So what about the rest of the year? It was mostly promoting "Whatever Comes" (that's right the band saw this one song as more important than the new album let that speak for itself), that is until December when we got "Angie", an insert song for the new City Hunter movie. TK was instructed to write a film score-esque song to serve as the theme of the movie's newly introduced character Angie. This is why the song is a slow dower symphonic piece with repetitive piano and the same vocal melody repeated over with weird lyrics in the second half of the song. As a single this is absolutely weak, forgettable and very un-TM Network, but as a film score type of song it makes sense. I don't want to be too harsh on it for that reason, so I'll hold back any harsh criticism until after I eventually see the new City Hunter movie. Though if you ask me, releasing this song as a single and not a B-side to the full "Whatever Comes" film tie in EP that came out in the winter was a mistake.

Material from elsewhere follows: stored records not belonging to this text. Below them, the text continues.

Simulation summary

* FeRhGe (P4/nmm, #129): r²SCAN ⟨V_Bader⟩(Fe) 10.9 Å3, ⟨V_Bader⟩(Rh) 16.4 Å3, ⟨V_Bader⟩(Ge) 13.4 Å3
* Er3Al5O12 (Ia-3d): r²SCAN ⟨V_Bader⟩(Er) 12.0 Å3, ⟨V_Bader⟩(Al) 3.4 Å3, ⟨V_Bader⟩(O) 13.3 Å3
* CuMg2F6 (Cmce): r2SCAN+U ⟨V_Bader⟩(Cu) 9.4 Å3, ⟨V_Bader⟩(Mg) 4.8 Å3, ⟨V_Bader⟩(F) 12.8 Å3
* Tl2BeSnTe4 (I-42m, #121): r2SCAN+rVV10 ⟨V_Bader⟩(Tl) 28.6 Å3, ⟨V_Bader⟩(Be) 3.4 Å3, ⟨V_Bader⟩(Sn) 23.5 Å3, ⟨V_Bader⟩(Te) 40.4 Å3
* FeIr6Ga (P4/mmm, #123): r²SCAN ⟨V_Bader⟩(Fe) 8.9 Å3, ⟨V_Bader⟩(Ir) 15.6 Å3, ⟨V_Bader⟩(Ga) 9.5 Å3
* Li3BiO3 (P-1, #2): r²SCAN ⟨V_Bader⟩(Li) 3.1 Å3, ⟨V_Bader⟩(Bi) 25.0 Å3, ⟨V_Bader⟩(O) 17.5 Å3
* CaY2Ag3 (P4/mmm, #123): r²SCAN ⟨V_Bader⟩(Ca) 15.3 Å3, ⟨V_Bader⟩(Y) 17.1 Å3, ⟨V_Bader⟩(Ag) 32.0 Å3
* TiVFe (Cmcm, #63): r²SCAN ⟨V_Bader⟩(Ti) 10.6 Å3, ⟨V_Bader⟩(V) 13.5 Å3, ⟨V_Bader⟩(Fe) 16.0 Å3
* Ag8SiTe6 (Pmn21): r2SCAN+rVV10 ⟨V_Bader⟩(Ag) 21.5 Å3, ⟨V_Bader⟩(Si) 14.6 Å3, ⟨V_Bader⟩(Te) 32.9 Å3
* TlP2IO8 (C2/m, #12): r²SCAN ⟨V_Bader⟩(Tl) 31.6 Å3, ⟨V_Bader⟩(P) 3.0 Å3, ⟨V_Bader⟩(I) 12.6 Å3, ⟨V_Bader⟩(O) 16.3 Å3
* LaNi2Ga4 (Pnma, #62): r²SCAN ⟨V_Bader⟩(La) 22.3 Å3, ⟨V_Bader⟩(Ni) 15.4 Å3, ⟨V_Bader⟩(Ga) 16.3 Å3
* Hf5Fe4Ru (P4/mmm): r²SCAN ⟨V_Bader⟩(Hf) 13.7 Å3, ⟨V_Bader⟩(Fe) 17.1 Å3, ⟨V_Bader⟩(Ru) 20.6 Å3
* Zr6ON (R32, #155): r²SCAN ⟨V_Bader⟩(Zr) 20.4 Å3, ⟨V_Bader⟩(O) 10.4 Å3, ⟨V_Bader⟩(N) 12.0 Å3
* Li3Y2BiSe6 (C2/m, #12): r²SCAN ⟨V_Bader⟩(Li) 4.1 Å3, ⟨V_Bader⟩(Y) 15.1 Å3, ⟨V_Bader⟩(Bi) 22.6 Å3, ⟨V_Bader⟩(Se) 36.4 Å3
* Ag5InCl12 (P-1, #2): r2SCAN+rVV10 ⟨V_Bader⟩(Ag) 17.4 Å3, ⟨V_Bader⟩(In) 13.5 Å3, ⟨V_Bader⟩(Cl) 27.7 Å3
* YCuSn (P63mc, #186): r²SCAN ⟨V_Bader⟩(Y) 16.2 Å3, ⟨V_Bader⟩(Cu) 18.8 Å3, ⟨V_Bader⟩(Sn) 29.6 Å3
* Co4Nb2O9 (P-3c1, #165): r2SCAN+U ⟨V_Bader⟩(Co) 9.3 Å3, ⟨V_Bader⟩(Nb) 9.2 Å3, ⟨V_Bader⟩(O) 12.1 Å3
* C9H8INO2S (P-1, #2): r2SCAN+rVV10 ⟨V_Bader⟩(C) 9.1 Å3, ⟨V_Bader⟩(H) 6.8 Å3, ⟨V_Bader⟩(O) 15.4 Å3, ⟨V_Bader⟩(N) 22.1 Å3, ⟨V_Bader⟩(S) 23.0 Å3, ⟨V_Bader⟩(I) 42.5 Å3
* Pd5GeBi (P4/mmm, #123): r²SCAN ⟨V_Bader⟩(Pd) 17.2 Å3, ⟨V_Bader⟩(Ge) 12.6 Å3, ⟨V_Bader⟩(Bi) 19.2 Å3
* Mn4CrF10 (R-3m): r2SCAN+U ⟨V_Bader⟩(Mn) 9.9 Å3, ⟨V_Bader⟩(Cr) 9.8 Å3, ⟨V_Bader⟩(F) 12.4 Å3
* Mg5Zn3 (Cmmm, #65): r²SCAN ⟨V_Bader⟩(Mg) 7.8 Å3, ⟨V_Bader⟩(Zn) 36.6 Å3
* TiFeSi (Pnma): r²SCAN ⟨V_Bader⟩(Ti) 10.1 Å3, ⟨V_Bader⟩(Fe) 13.0 Å3, ⟨V_Bader⟩(Si) 17.1 Å3
* dicalcium ruthenate (Ca2RuO4) (I4/mmm, #139): r²SCAN ⟨V_Bader⟩(Ca) 12.2 Å3, ⟨V_Bader⟩(Ru) 9.9 Å3, ⟨V_Bader⟩(O) 13.5 Å3
* Cr2PSe6 (P-31m, #162): r2SCAN+rVV10 ⟨V_Bader⟩(Cr) 10.3 Å3, ⟨V_Bader⟩(P) 12.6 Å3, ⟨V_Bader⟩(Se) 25.8 Å3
Simulation summary

Calculations on Y4AgAl3 (Pmmm) with DFT-HSE06 yield a cell volume per atom of 23.7 Å³ per atom.
With DD-r2SCANH, we obtain for K3TaSeTe3 (R3m) (+0.8% uniaxial strain along [1-100]) a theoretical direct band gap of 2.756 eV.
Calculations on barium aluminum sulfide (I422, No. 97) with DFT (LDA) yield a heat of formation of -1.60 eV atom⁻¹.
Calculations on LaIrZn (P-6m2) (+0.8% uniaxial strain along [1-100]) with DFT-HSE06 yield a min. optical phonon freq. at Γ (imag. as negative) of 61.41 cm-1.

Simulation summary

Crystal; Symmetry; Method; Volume [Å³ per atom]
orthorhombic Nb₂BC; Amm2; r²SCAN+rVV10; 10.9
trigonal strontium tin selenide (SrSn₂Se₃); P3̄m1; r2SCAN meta-GGA; 28.9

So how was this year? Not the comeback year I was hoping, in fact "Whatever Comes" kind of saved them this year. Without that song I would have considered this year a bum year for the band, but overall with everything that they did this year, I am surprised it was so good for them. The album seemed to do well enough, and "Whatever Comes" is a great song garnering them a lot of attention. With any luck they'll use this momentum to give us a good album next year or at least something worthwhile to look forward to next year, as "Whatever Comes" is proof this band has still got it.